Living on an Island

I have a house on a virtual island, that for a couple of hours each day I slowly update. I regularly contribute fish, insects and fossils to the local Museum. I’ve helped encourage new people to settle. I’ve been building fences, and today I bought a sink unit for my home. It is all unbelievably relaxing and enjoyable, and absolutely nobody’s going to criticise my life choices, except my 15 year old. I’m used to her by now.

Really, this is the relaxation I’ve been looking for over the last week.

I haven’t forgotten about Pokemon, but it’s been a week now since I walked further than the back of the garden. I might be in range of the nearest Pokestop when doing that, but will have to check later when it’s not hailing outside ^^ Once that’s back in synch, all my gaming needs should be adequately covered. It is a massive step forward for me, believe it or not, to have been able to find new ways to relax like this.

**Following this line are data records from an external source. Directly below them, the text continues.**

{"compound": "bare Ru(0001) versus methylated amorphous SiO2 (a model of SiOCH), with 2.8 Si-CH3 and 1.4 OH per nm²", "system": "initial uptake of tricarbonyl(trimethylenemethane)ruthenium after the inhibitor CF3COOH (100 Pa; a layer with a one-molecule gap in each cell wherever it stays), precursor at 10 Pa", "method": "transition-state theory on optB88-vdW//r²SCAN+rVV10 (no better than guessing on published processes)", "remark": "r2SCAN+rVV10 missed its lab check on sticking probabilities; first steps on ideal surfaces, not a film's selectivity; one patch of a glass that a learned potential made; the slab may have a lower form; this approach missed its lab check on selectivity", "log10 of the uptake selectivity for Ru(0001) over SiOCH (ratio of rates) at 150 °C": -21.0}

DFT results

Calculations on AgNaRbSb (P2_1/m) with r2SCAN+rVV10 yield an atomic volume of 31 A^3/atom.
Calculations on Ag3PS4 (Pmn21) with r2SCAN yield a K_0 of 43 GPa.
Calculations on PbTl3Rb3O8 (R-3m) with r2SCAN yield an atomic volume of 18 A^3/atom.
Calculations on Nb5TaC6 (C2/m) with r2SCAN yield a g(E_F) of 0.33 per eV per atom.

monoclinic potassium metathioborate (KBS2) in C2/c
functional: HSE06
theoretical least direct gap: 3.97 eV

Cs2HgI4 in P21/m
functional: r2SCAN+rVV10
theoretical least direct gap: 2.23 eV

orthorhombic LiFe2AsO6 in Pmn21
functional: r2SCAN+U
theoretical least direct gap: 2.75 eV

tetragonal KAgIn2Te4 in I-4
functional: HSE06
theoretical least direct gap: 0.80 eV

tetragonal Cs2LiVO4 in I-4
functional: HSE06
theoretical least direct gap: 5.39 eV

RbTlAg2I6 in P1
functional: HSE06
theoretical least direct gap: 1.70 eV

tetragonal ordered CuGa0.5Al0.5Se2 in I-42m
functional: HSE06
theoretical least direct gap: 1.42 eV

rhombohedral Na2RuIrO6 in R3
functional: r2SCAN+rVV10
theoretical least direct gap: 0.59 eV

rhombohedral sodium manganese trifluoride (NaMnF3) in R3
functional: r²SCAN
theoretical least direct gap: 2.55 eV

CaB2O4 in Aea2
functional: HSE06
theoretical least direct gap: 7.30 eV

rhombohedral PH2F3 in R3
functional: r2SCAN+D4
theoretical least direct gap: 7.15 eV

sphene (calcium titanium silicate) in C2/c
functional: r²SCAN
theoretical least direct gap: 3.57 eV

rhombohedral TlLaSe2 in R-3m
functional: HSE06
theoretical least direct gap: 2.68 eV

hexagonal tungsten(III) chloride (WCl3) in P63/mcm
functional: r2SCAN+U+rVV10
theoretical least direct gap: 3.79 eV

orthorhombic NaPO2F2 in Pnma
functional: PBE0
theoretical least direct gap: 7.94 eV
density: 2.27 g/cm³
energy above competing phases: 10 meV/atom

rhombohedral Cu3TeS3Cl in R3m
functional: HSE06
theoretical least direct gap: 1.96 eV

There was an enormous temptation to go back to a game in which I have invested literally years of my life. However, yesterday, the book I used to use to keep my lists of things to do for that game was thrown away for good. The final straw for me yesterday was hearing that there’s talk of further breaking down that game into pieces, effectively negating years worth of playtime when the content was new.

I would have written about it at length before. Now, it’s not worth the effort.

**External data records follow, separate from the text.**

{"formula": "Cu3Rh2(0001)", "sg": "R-3m", "xc": "DFT (r2SCAN)", "adsorption energy of H by r2SCAN [eV]": -0.47, "adsorption energy of S by r2SCAN [eV]": -1.731, "adsorption energy of H less that of S by r2SCAN [eV]": 1.26}
{"formula": "Be3SiZr2(110)", "sg": "Fmmm", "xc": "DFT (r2SCAN)", "work function [eV]": 4.04}
{"formula": "SSeSi", "sg": "P21/c", "xc": "optB86b-vdW", "volume [Å³ per atom]": 24.9}
{"formula": "CsSc(SeO3)2", "sg": "P63mc", "xc": "r2SCAN+rVV10", "volume [Å³ per atom]": 16.9, "measured": "CsSc(SeO3)2 (Pnma): volume = 17.12 Å³/atom (298 K, diffraction)"}
{"formula": "Ca2IrNiO6", "sg": "P21/c", "case": "neutral O vacancy (V_O), oxygen chemical potential at its upper limit", "xc": "DFT (r2SCAN)", "formation energy [eV]": 3.25}
{"formula": "As10Cl8Mn7O18", "sg": "P-1", "xc": "r2SCAN+U+rVV10", "shear modulus [GPa]": 9, "Young's modulus [GPa]": 24}
{"formula": "GdTe3", "sg": "Cmcm", "xc": "optB86b-vdW", "formation energy [eV per atom]": -0.99, "measured": "formation enthalpy = -385.9 kJ/mol (298 K, EMF of concentration cells against a GdTe electrode)"}
{"formula": "Ag2AlGaSe4", "sg": "I-4", "xc": "r2SCAN+rVV10", "density [g/cm³]": 5.35, "energy above competing phases [meV/atom]": 1, "cohesive energy [eV/atom]": 3.60}
{"formula": "GeNa2O6Te", "sg": "R3", "xc": "DFT (r2SCAN)", "hole self-trapping energy [eV]": 1.016, "depth of the self-trapped hole's level [eV]": 2.75}
{"formula": "Cd3Sc(0001)", "sg": "P63/mmc", "xc": "r2SCAN+rVV10", "work function [eV]": 4.03}
{"formula": "MgPd2Sb", "sg": "Fm-3m", "xc": "DFT (r2SCAN)", "formation energy [eV per atom]": -0.59}
{"formula": "N2O3Zr3", "sg": "Cmcm", "xc": "r2SCAN+rVV10", "formation energy [eV per atom]": -2.94}
{"formula": "Ag5S4Sb", "sg": "Cmc21", "xc": "DFT (r2SCAN)", "formation energy [eV per atom]": -0.18}
{"formula": "Ga24Nb7Ti", "sg": "P4/mmm", "xc": "DFT (r2SCAN)", "net magnetic moment [μB per atom]": 0.00}
{"formula": "Ag6Au3Cd2", "sg": "P-1", "case": "(103) surface", "xc": "DFT (r2SCAN)", "surface energy [J/m²]": 0.87}
{"formula": "Ca8In16O31Se", "sg": "R3m", "xc": "r2SCANh", "volume [Å³ per atom]": 14.3}
{"formula": "Ba3V2O8", "sg": "R-3m", "case": "(0001) surface", "xc": "DFT (r2SCAN)", "semilocal electron affinity [eV]": 0.57, "semilocal ionisation energy [eV]": 4.76}
{"formula": "Ba2F6Mg", "sg": "I4/mmm", "xc": "DFT (r2SCAN)", "formation energy [eV per atom]": -4.07}
{"formula": "C7Nb10", "sg": "C2/m", "case": "Se as a dilute alloying solute", "xc": "DFT (r2SCAN)", "heat of solution of Se on C's site [eV]": 1.45, "heat of solution of Se on C's site at saturation [eV]": 3.03, "change of volume by one atom of Se on C's site [Å³]": 12.0}
{"formula": "scheelite-type O4PbW", "xc": "DFT (r2SCAN)", "shear modulus [GPa]": 26, "Young's modulus [GPa]": 71}
{"formula": "Nb2O6Ra(001)", "sg": "P21/c", "case": "same facet, different termination", "xc": "DFT (r2SCAN)", "surface energy [J/m²]": 1.25}
{"formula": "Al2Fe3Si4(112)", "sg": "Cmcm", "case": "non-spin-polarized", "xc": "DFT (r2SCAN)", "work function [eV]": 4.53}
{"formula": "CdK2O4Sn", "sg": "Pmn21", "xc": "G0W0@r2SCAN", "calculated band gap by G0W0 [eV]": 3.86}
{"formula": "rock-salt InAs", "sg": "Fm-3m", "case": "interstitial F", "xc": "DFT (r2SCAN)", "volume that one added F atom takes up [Å³]": 30.1, "change of the cell's net moment with one F atom added [μB]": 0.00}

I can’t blame them for wanting to try anything possible to keep their customers. All the things I ever wanted from that game are in AC:NH now anyway: truly customizable items and housing, no need to beat anyone else or win at anything other than my pace. In the end, as my husband occasionally likes to remind, you need to be the one defining what constitutes the end.

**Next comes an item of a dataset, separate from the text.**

DFT results

r²SCAN+rVV10 gives the etch step (*Si)(*SiH)2Si(OH) + HF(g) → (*Si)(*SiH)SiF(OH) + *SiH2 (HF breaking the Si-Si chain bond) on H-terminated Si(110) (one H per surface Si atom) (lateral cell size: 1.25 nm²) (remark: not checked against measurements) an E_ads = E(surface + reactant) − E(surface) − E(reactant) of -0.45 eV and a product energy minus the sum of the isolated reactant energies of -0.27 eV. rev-vdW-DF2//r²SCAN+rVV10 gives the reaction O-WF5* + GeH4 → O-WHF4* + GeH3F (ligand swap with a co-reactant; following O-H* + WF6 → O-WF5* + HF; the grafted W is bonded to one O of the surface) on α-cristobalite SiO2(101) with 4.9 single silanols per nm² (1.63 nm² cell) (remark: not checked against measurements) an adsorption energy before reaction, E(adsorbed) − E(separated) of -0.23 eV, an energy of reaction between isolated reactants and isolated products of 1.26 eV, a reaction energy from separated reactants to separated products, best site found of 1.23 eV, an E(adsorbed products) − E(separated reactants), before desorption of 0.66 eV and a desorption energy E_des (gaseous product) of 0.60 eV.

It’s ironic of course that we’re living in the virtual world where gaming has become a lifeline for many. It’s the ultimate in distancing, yet at the same time allowing you to feel social. That’s not the half of it: when you’ve hidden somewhere for years because reality is a tough ask, that last thing that’s really helpful is to return to that state. It’s why playtime is being strictly limited. Priorities have altered.

The real world, even now, is more attractive than escaping back to gaming long-term.